First of all, I must say that whoever gave you that advice about going into a relationship with the idea that it’s untrustworthy and all must be an utter GENIUS!
Second, I should point out that Casablanca was still a movie and there was still a lot of stickiness in love even back in the 1940s.
Love is a crap-shoot. Sometimes you make it sometimes you don’t. And even when you find the person who’s gonna love you back it’s still a crap-shoot. And I think more often than not we focus on the dice not rolling in our favor because when you’re in the heat of the moment you can hardly look beyond what’s happening to you and see what’s happening around you.
And you kind of forgot about the part in Cinderella where the evil step-mother and step-sisters rip up Cinderella’s dress for the ball, force her into servitude, lock her in the tower, and try to steal Prince Charming from her. And while Prince Charming did love Cinderella, if the Fairy God-Mother hadn’t have come along to help Cinderella out, he probably would have married one of the step-sisters and just gone about his merry way. And since last time I checked, Fairy God-Mother’s went extinct back around the 11th century, we modern-day Cinderella’s have to rely on our own smarts and tactful decisions to create our own luck.
Anyway… just remember….
Love = Crap-shoot
There is an old sagacious saying: trust but verify.
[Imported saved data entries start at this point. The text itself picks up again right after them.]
Simulation summary

Ca$_{2}$LaAgF$_{8}$ in I4/mmm, No. 139, temperature: 300, mass of: Ag, mass: 300.0 by Boltzmann equation in r2SCAN, with Ag's mass set to 300 -> directionally averaged κ$_{L}$ at 300 K from the r2SCAN phonon BTE with one element's mass altered 2.22 W m⁻¹ K⁻¹, phonon thermal conductivity κ$_{ph}$ in the highest-κ direction at 300 K, from the Boltzmann equation with r2SCAN and a modified mass for one element 2.24 W m⁻¹ K⁻¹, κ$_{lat}$ along the lowest-conductivity axis (T = 300 K, BTE, r²SCAN, mass of one atomic species changed) 2.19 W m⁻¹ K⁻¹, κ$_{lat}$ anisotropy ratio (max/min) at 300 K from the r2SCAN phonon BTE with mass substitution on a single element 1.03, direction-averaged κ$_{L}$ at 300 K without isotope scattering (r2SCAN phonon BTE, modified atomic mass for one element) 2.23 W m⁻¹ K⁻¹, mean relative phonon linewidth at 300 K (BTE, r2SCAN, one element's mass changed) 4.87 %
ordered Mg$_{0.5}$Hg$_{0.5}$Te in I$\bar{4}$2d, No. 122, temperature: 300, mass of: Hg, mass: 24.3 by Boltzmann equation in r2SCAN+rVV10, with Hg's mass set to 24.3 -> directionally averaged κ$_{L}$ at 300 K from the r2SCAN phonon BTE with one element's mass altered 1.86 W m⁻¹ K⁻¹, phonon thermal conductivity κ$_{ph}$ in the highest-κ direction at 300 K, from the Boltzmann equation with r2SCAN and a modified mass for one element 1.93 W m⁻¹ K⁻¹, κ$_{lat}$ along the lowest-conductivity axis (T = 300 K, BTE, r²SCAN, mass of one atomic species changed) 1.73 W m⁻¹ K⁻¹, κ$_{lat}$ anisotropy ratio (max/min) at 300 K from the r2SCAN phonon BTE with mass substitution on a single element 1.11, direction-averaged κ$_{L}$ at 300 K without isotope scattering (r2SCAN phonon BTE, modified atomic mass for one element) 1.88 W m⁻¹ K⁻¹, mean relative phonon linewidth at 300 K (BTE, r2SCAN, one element's mass changed) 4.57 %
ordered Cd$_{0.75}$Zn$_{0.25}$Te in I$\bar{4}$2m, No. 121, temperature: 300, mass of: Zn, mass: 200.6 by Boltzmann equation in r2SCAN+rVV10, with Zn's mass set to 200.6 -> directionally averaged κ$_{L}$ at 300 K from the r2SCAN phonon BTE with one element's mass altered 3.96 W m⁻¹ K⁻¹, phonon thermal conductivity κ$_{ph}$ in the highest-κ direction at 300 K, from the Boltzmann equation with r2SCAN and a modified mass for one element 4.06 W m⁻¹ K⁻¹, κ$_{lat}$ along the lowest-conductivity axis (T = 300 K, BTE, r²SCAN, mass of one atomic species changed) 3.77 W m⁻¹ K⁻¹, κ$_{lat}$ anisotropy ratio (max/min) at 300 K from the r2SCAN phonon BTE with mass substitution on a single element 1.08, direction-averaged κ$_{L}$ at 300 K without isotope scattering (r2SCAN phonon BTE, modified atomic mass for one element) 4.02 W m⁻¹ K⁻¹, mean relative phonon linewidth at 300 K (BTE, r2SCAN, one element's mass changed) 2.45 %
RuSi$_{2}$ in Cmce, No. 64, temperature: 300, mass of: Ru, mass: 55.8 by Boltzmann equation in r2SCAN, with Ru's mass set to 55.8 -> directionally averaged κ$_{L}$ at 300 K from the r2SCAN phonon BTE with one element's mass altered 24.29 W m⁻¹ K⁻¹, phonon thermal conductivity κ$_{ph}$ in the highest-κ direction at 300 K, from the Boltzmann equation with r2SCAN and a modified mass for one element 25.36 W m⁻¹ K⁻¹, κ$_{lat}$ along the lowest-conductivity axis (T = 300 K, BTE, r²SCAN, mass of one atomic species changed) 23.40 W m⁻¹ K⁻¹, κ$_{lat}$ anisotropy ratio (max/min) at 300 K from the r2SCAN phonon BTE with mass substitution on a single element 1.08, direction-averaged κ$_{L}$ at 300 K without isotope scattering (r2SCAN phonon BTE, modified atomic mass for one element) 25.80 W m⁻¹ K⁻¹, mean relative phonon linewidth at 300 K (BTE, r2SCAN, one element's mass changed) 0.31 %
CdI2-type PtSe$_{2}$, temperature: 300, mass of: Pt, mass: 79.0 by Boltzmann equation in r2SCAN+rVV10, with Pt's mass set to 79 (remark: without scattering by electrons) -> directionally averaged κ$_{L}$ at 300 K from the r2SCAN phonon BTE with one element's mass altered 35.23 W m⁻¹ K⁻¹, phonon thermal conductivity κ$_{ph}$ in the highest-κ direction at 300 K, from the Boltzmann equation with r2SCAN and a modified mass for one element 50.93 W m⁻¹ K⁻¹, κ$_{lat}$ along the lowest-conductivity axis (T = 300 K, BTE, r²SCAN, mass of one atomic species changed) 3.82 W m⁻¹ K⁻¹, κ$_{lat}$ anisotropy ratio (max/min) at 300 K from the r2SCAN phonon BTE with mass substitution on a single element 13.32, direction-averaged κ$_{L}$ at 300 K without isotope scattering (r2SCAN phonon BTE, modified atomic mass for one element) 38.06 W m⁻¹ K⁻¹, BTE-calculated LTC along the a axis at 300 K using r2SCAN with one element assigned a different mass 50.93 W m⁻¹ K⁻¹
ordered Hf$_{0.5}$Ti$_{0.5}$O$_{2}$ in P2$_{1}$2$_{1}$2, No. 18, temperature: 300, mass of: Ti, mass: 148.6 by Boltzmann equation in r2SCAN, with Ti's mass set to 148.6 -> directionally averaged κ$_{L}$ at 300 K from the r2SCAN phonon BTE with one element's mass altered 4.81 W m⁻¹ K⁻¹, phonon thermal conductivity κ$_{ph}$ in the highest-κ direction at 300 K, from the Boltzmann equation with r2SCAN and a modified mass for one element 5.56 W m⁻¹ K⁻¹, κ$_{lat}$ along the lowest-conductivity axis (T = 300 K, BTE, r²SCAN, mass of one atomic species changed) 3.64 W m⁻¹ K⁻¹, κ$_{lat}$ anisotropy ratio (max/min) at 300 K from the r2SCAN phonon BTE with mass substitution on a single element 1.53, direction-averaged κ$_{L}$ at 300 K without isotope scattering (r2SCAN phonon BTE, modified atomic mass for one element) 4.83 W m⁻¹ K⁻¹, mean relative phonon linewidth at 300 K (BTE, r2SCAN, one element's mass changed) 2.89 %
ordered ZnTe$_{0.5}$S$_{0.5}$ in I$\bar{4}$2d, No. 122, temperature: 300, mass of: S, mass: 127.6 by Boltzmann equation in r2SCAN, with S's mass set to 127.6 -> directionally averaged κ$_{L}$ at 300 K from the r2SCAN phonon BTE with one element's mass altered 14.17 W m⁻¹ K⁻¹, phonon thermal conductivity κ$_{ph}$ in the highest-κ direction at 300 K, from the Boltzmann equation with r2SCAN and a modified mass for one element 14.24 W m⁻¹ K⁻¹, κ$_{lat}$ along the lowest-conductivity axis (T = 300 K, BTE, r²SCAN, mass of one atomic species changed) 14.03 W m⁻¹ K⁻¹, κ$_{lat}$ anisotropy ratio (max/min) at 300 K from the r2SCAN phonon BTE with mass substitution on a single element 1.01, direction-averaged κ$_{L}$ at 300 K without isotope scattering (r2SCAN phonon BTE, modified atomic mass for one element) 14.64 W m⁻¹ K⁻¹, mean relative phonon linewidth at 300 K (BTE, r2SCAN, one element's mass changed) 0.79 %
cubic Mg$_{2}$Ge, temperature: 300, grain: 50, mass of: Ge, mass: 300.0 by Boltzmann equation in r2SCAN, with Ge's mass set to 300 -> directionally averaged κ$_{L}$ at 300 K from the r2SCAN phonon BTE with one element's mass altered 7.25 W m⁻¹ K⁻¹, phonon thermal conductivity κ$_{ph}$ in the highest-κ direction at 300 K, from the Boltzmann equation with r2SCAN and a modified mass for one element 7.25 W m⁻¹ K⁻¹, κ$_{lat}$ along the lowest-conductivity axis (T = 300 K, BTE, r²SCAN, mass of one atomic species changed) 7.25 W m⁻¹ K⁻¹, κ$_{lat}$ anisotropy ratio (max/min) at 300 K from the r2SCAN phonon BTE with mass substitution on a single element 1.00, direction-averaged κ$_{L}$ at 300 K without isotope scattering (r2SCAN phonon BTE, modified atomic mass for one element) 7.88 W m⁻¹ K⁻¹, mean relative phonon linewidth at 300 K (BTE, r2SCAN, one element's mass changed) 1.55 %
ordered Mg$_{0.5}$Zn$_{0.5}$Te in P$\bar{4}$m2, No. 115, temperature: 300, mass of: Zn, mass: 9.0 by Boltzmann equation in r2SCAN+rVV10, with Zn's mass set to 9 -> directionally averaged κ$_{L}$ at 300 K from the r2SCAN phonon BTE with one element's mass altered 14.91 W m⁻¹ K⁻¹, phonon thermal conductivity κ$_{ph}$ in the highest-κ direction at 300 K, from the Boltzmann equation with r2SCAN and a modified mass for one element 15.30 W m⁻¹ K⁻¹, κ$_{lat}$ along the lowest-conductivity axis (T = 300 K, BTE, r²SCAN, mass of one atomic species changed) 14.11 W m⁻¹ K⁻¹, κ$_{lat}$ anisotropy ratio (max/min) at 300 K from the r2SCAN phonon BTE with mass substitution on a single element 1.08, direction-averaged κ$_{L}$ at 300 K without isotope scattering (r2SCAN phonon BTE, modified atomic mass for one element) 15.64 W m⁻¹ K⁻¹, mean relative phonon linewidth at 300 K (BTE, r2SCAN, one element's mass changed) 0.95 %
GaSbS$_{4}$ in P2/m, No. 10, temperature: 300, mass of: Ga, mass: 114.8 by Boltzmann equation in r2SCAN+rVV10, with Ga's mass set to 114.8 -> directionally averaged κ$_{L}$ at 300 K from the r2SCAN phonon BTE with one element's mass altered 4.89 W m⁻¹ K⁻¹, phonon thermal conductivity κ$_{ph}$ in the highest-κ direction at 300 K, from the Boltzmann equation with r2SCAN and a modified mass for one element 6.70 W m⁻¹ K⁻¹, κ$_{lat}$ along the lowest-conductivity axis (T = 300 K, BTE, r²SCAN, mass of one atomic species changed) 1.67 W m⁻¹ K⁻¹, κ$_{lat}$ anisotropy ratio (max/min) at 300 K from the r2SCAN phonon BTE with mass substitution on a single element 4.00, direction-averaged κ$_{L}$ at 300 K without isotope scattering (r2SCAN phonon BTE, modified atomic mass for one element) 4.91 W m⁻¹ K⁻¹, mean relative phonon linewidth at 300 K (BTE, r2SCAN, one element's mass changed) 3.40 %
tetragonal Y5AuTe4 in I4/m, temperature: 300, mass of: Au, mass: 127.6 by Boltzmann equation in r2SCAN+rVV10, with Au's mass set to 127.6 (remark: without scattering by electrons; metallic, and in good metals electrons carry most of the heat; the lattice part leaves out scattering by electrons, so may be too high) -> directionally averaged κ$_{L}$ at 300 K from the r2SCAN phonon BTE with one element's mass altered 11.03 W m⁻¹ K⁻¹, phonon thermal conductivity κ$_{ph}$ in the highest-κ direction at 300 K, from the Boltzmann equation with r2SCAN and a modified mass for one element 15.13 W m⁻¹ K⁻¹, κ$_{lat}$ along the lowest-conductivity axis (T = 300 K, BTE, r²SCAN, mass of one atomic species changed) 8.99 W m⁻¹ K⁻¹, κ$_{lat}$ anisotropy ratio (max/min) at 300 K from the r2SCAN phonon BTE with mass substitution on a single element 1.68, direction-averaged κ$_{L}$ at 300 K without isotope scattering (r2SCAN phonon BTE, modified atomic mass for one element) 11.23 W m⁻¹ K⁻¹, BTE-calculated LTC along the a axis at 300 K using r2SCAN with one element assigned a different mass 8.99 W m⁻¹ K⁻¹
ordered Hf$_{0.5}$Zr$_{0.5}$O$_{2}$ in P2$_{1}$/c, No. 14, temperature: 300, grain: 20, mass of: Hf, mass: 91.2 by Boltzmann equation in r2SCAN, with Hf's mass set to 91.2 -> directionally averaged κ$_{L}$ at 300 K from the r2SCAN phonon BTE with one element's mass altered 17.22 W m⁻¹ K⁻¹, phonon thermal conductivity κ$_{ph}$ in the highest-κ direction at 300 K, from the Boltzmann equation with r2SCAN and a modified mass for one element 21.20 W m⁻¹ K⁻¹, κ$_{lat}$ along the lowest-conductivity axis (T = 300 K, BTE, r²SCAN, mass of one atomic species changed) 15.06 W m⁻¹ K⁻¹, κ$_{lat}$ anisotropy ratio (max/min) at 300 K from the r2SCAN phonon BTE with mass substitution on a single element 1.41, direction-averaged κ$_{L}$ at 300 K without isotope scattering (r2SCAN phonon BTE, modified atomic mass for one element) 17.38 W m⁻¹ K⁻¹, mean relative phonon linewidth at 300 K (BTE, r2SCAN, one element's mass changed) 1.95 %
PtSnO$_{4}$ in I4$_{1}$md, No. 109, temperature: 300, mass of: Sn, mass: 195.1 by Boltzmann equation in r2SCAN, with Sn's mass set to 195.1 -> directionally averaged κ$_{L}$ at 300 K from the r2SCAN phonon BTE with one element's mass altered 17.99 W m⁻¹ K⁻¹, phonon thermal conductivity κ$_{ph}$ in the highest-κ direction at 300 K, from the Boltzmann equation with r2SCAN and a modified mass for one element 22.41 W m⁻¹ K⁻¹, κ$_{lat}$ along the lowest-conductivity axis (T = 300 K, BTE, r²SCAN, mass of one atomic species changed) 15.78 W m⁻¹ K⁻¹, κ$_{lat}$ anisotropy ratio (max/min) at 300 K from the r2SCAN phonon BTE with mass substitution on a single element 1.42, direction-averaged κ$_{L}$ at 300 K without isotope scattering (r2SCAN phonon BTE, modified atomic mass for one element) 18.48 W m⁻¹ K⁻¹, mean relative phonon linewidth at 300 K (BTE, r2SCAN, one element's mass changed) 0.87 %
Cs$_{2}$Sn$_{2}$O$_{3}$ in Pnma, No. 62, temperature: 300, mass of: Cs, mass: 39.1 by Boltzmann equation in r2SCAN+rVV10, with Cs's mass set to 39.1 -> directionally averaged κ$_{L}$ at 300 K from the r2SCAN phonon BTE with one element's mass altered 1.47 W m⁻¹ K⁻¹, phonon thermal conductivity κ$_{ph}$ in the highest-κ direction at 300 K, from the Boltzmann equation with r2SCAN and a modified mass for one element 2.66 W m⁻¹ K⁻¹, κ$_{lat}$ along the lowest-conductivity axis (T = 300 K, BTE, r²SCAN, mass of one atomic species changed) 0.48 W m⁻¹ K⁻¹, κ$_{lat}$ anisotropy ratio (max/min) at 300 K from the r2SCAN phonon BTE with mass substitution on a single element 5.55, direction-averaged κ$_{L}$ at 300 K without isotope scattering (r2SCAN phonon BTE, modified atomic mass for one element) 1.48 W m⁻¹ K⁻¹, mean relative phonon linewidth at 300 K (BTE, r2SCAN, one element's mass changed) 3.72 %
9R perovskite BaSiO$_{3}$, temperature: 300, mass of: Si, mass: 72.6 by Boltzmann equation in r2SCAN, with Si's mass set to 72.6 -> directionally averaged κ$_{L}$ at 300 K from the r2SCAN phonon BTE with one element's mass altered 3.30 W m⁻¹ K⁻¹, phonon thermal conductivity κ$_{ph}$ in the highest-κ direction at 300 K, from the Boltzmann equation with r2SCAN and a modified mass for one element 4.00 W m⁻¹ K⁻¹, κ$_{lat}$ along the lowest-conductivity axis (T = 300 K, BTE, r²SCAN, mass of one atomic species changed) 2.95 W m⁻¹ K⁻¹, κ$_{lat}$ anisotropy ratio (max/min) at 300 K from the r2SCAN phonon BTE with mass substitution on a single element 1.36, direction-averaged κ$_{L}$ at 300 K without isotope scattering (r2SCAN phonon BTE, modified atomic mass for one element) 3.31 W m⁻¹ K⁻¹, mean relative phonon linewidth at 300 K (BTE, r2SCAN, one element's mass changed) 4.67 %
MgZn2Te3 in Imm2, temperature: 300, mass of: Te, mass: 79.0 by Boltzmann equation in r2SCAN+rVV10, with Te's mass set to 79 -> directionally averaged κ$_{L}$ at 300 K from the r2SCAN phonon BTE with one element's mass altered 10.53 W m⁻¹ K⁻¹, phonon thermal conductivity κ$_{ph}$ in the highest-κ direction at 300 K, from the Boltzmann equation with r2SCAN and a modified mass for one element 11.29 W m⁻¹ K⁻¹, κ$_{lat}$ along the lowest-conductivity axis (T = 300 K, BTE, r²SCAN, mass of one atomic species changed) 10.12 W m⁻¹ K⁻¹, κ$_{lat}$ anisotropy ratio (max/min) at 300 K from the r2SCAN phonon BTE with mass substitution on a single element 1.12, direction-averaged κ$_{L}$ at 300 K without isotope scattering (r2SCAN phonon BTE, modified atomic mass for one element) 10.82 W m⁻¹ K⁻¹, mean relative phonon linewidth at 300 K (BTE, r2SCAN, one element's mass changed) 1.13 %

The implication here is that it is important to enter into a relationship with the faith that the object of your passion is being sincere. And that you should not just assume that they going to fulfill your expectations of whom you think they are.
Granted one should get to know the other before they invest their emotions and time into a making a fruitful relationship. But I suppose good liars can trick one into gaining the others trust.
So how do you verify? Well, like many things in life there are no easy answers, but I am a firm believer in communication—or at least trying to communicate– with one another. If some one is being evasive or vague, well to me that is a red flag. Consistency is also important. But even more important than communication, as Christina has pointed out, is actions; they speak far more loudly than words, although I am sure liars can be deceitful in there actions as well, which is why you need to keep a conduit for communication open. Liars will eventually get caught.
In my opinion, the reason so many relationships don’t work is because of our inherent inability in communicating with the opposite sex.
Also, I don’t believe in love at first sight and I certainly don’t believe in fairy tales. Fairy tales are far-fetched fictional stories meant to inspire, but are not grounded in reality. And I don’t believe in love at first sight, because it reinforces the superficial and shallow nature of most people consumed by image. How can you fall in love with a by-product of our consumer society, which tricks some into thinking that the image being marketed to them makes them unique?
Relationships are difficult because of the complexities of human nature. We each have egos and character flaws that may not enable us to act or think in the way we really want. Moreover, great relationships can only come from compromising, something few people have the ability to do.
But when it comes to liars, the question you would need to ask yourself is why would that person want to lie. Often times I think liars—men and women alike—lie as a means of controlling or manipulating the situation in their favor.
So, if it seems like all the control is in the other, than you may want to distance yourself and focus your energies on what make you happy.
@wcm: OF COURSE the person who gave me that advice is an utter genius!
And to that effect, I think friends have replaced fairy godmothers – at least since circa 2000!
@aadler04: I have a huge problem with the concept of “trust but verify.” A statement like that implies explicit DISTRUST. Why verify something when you trust it?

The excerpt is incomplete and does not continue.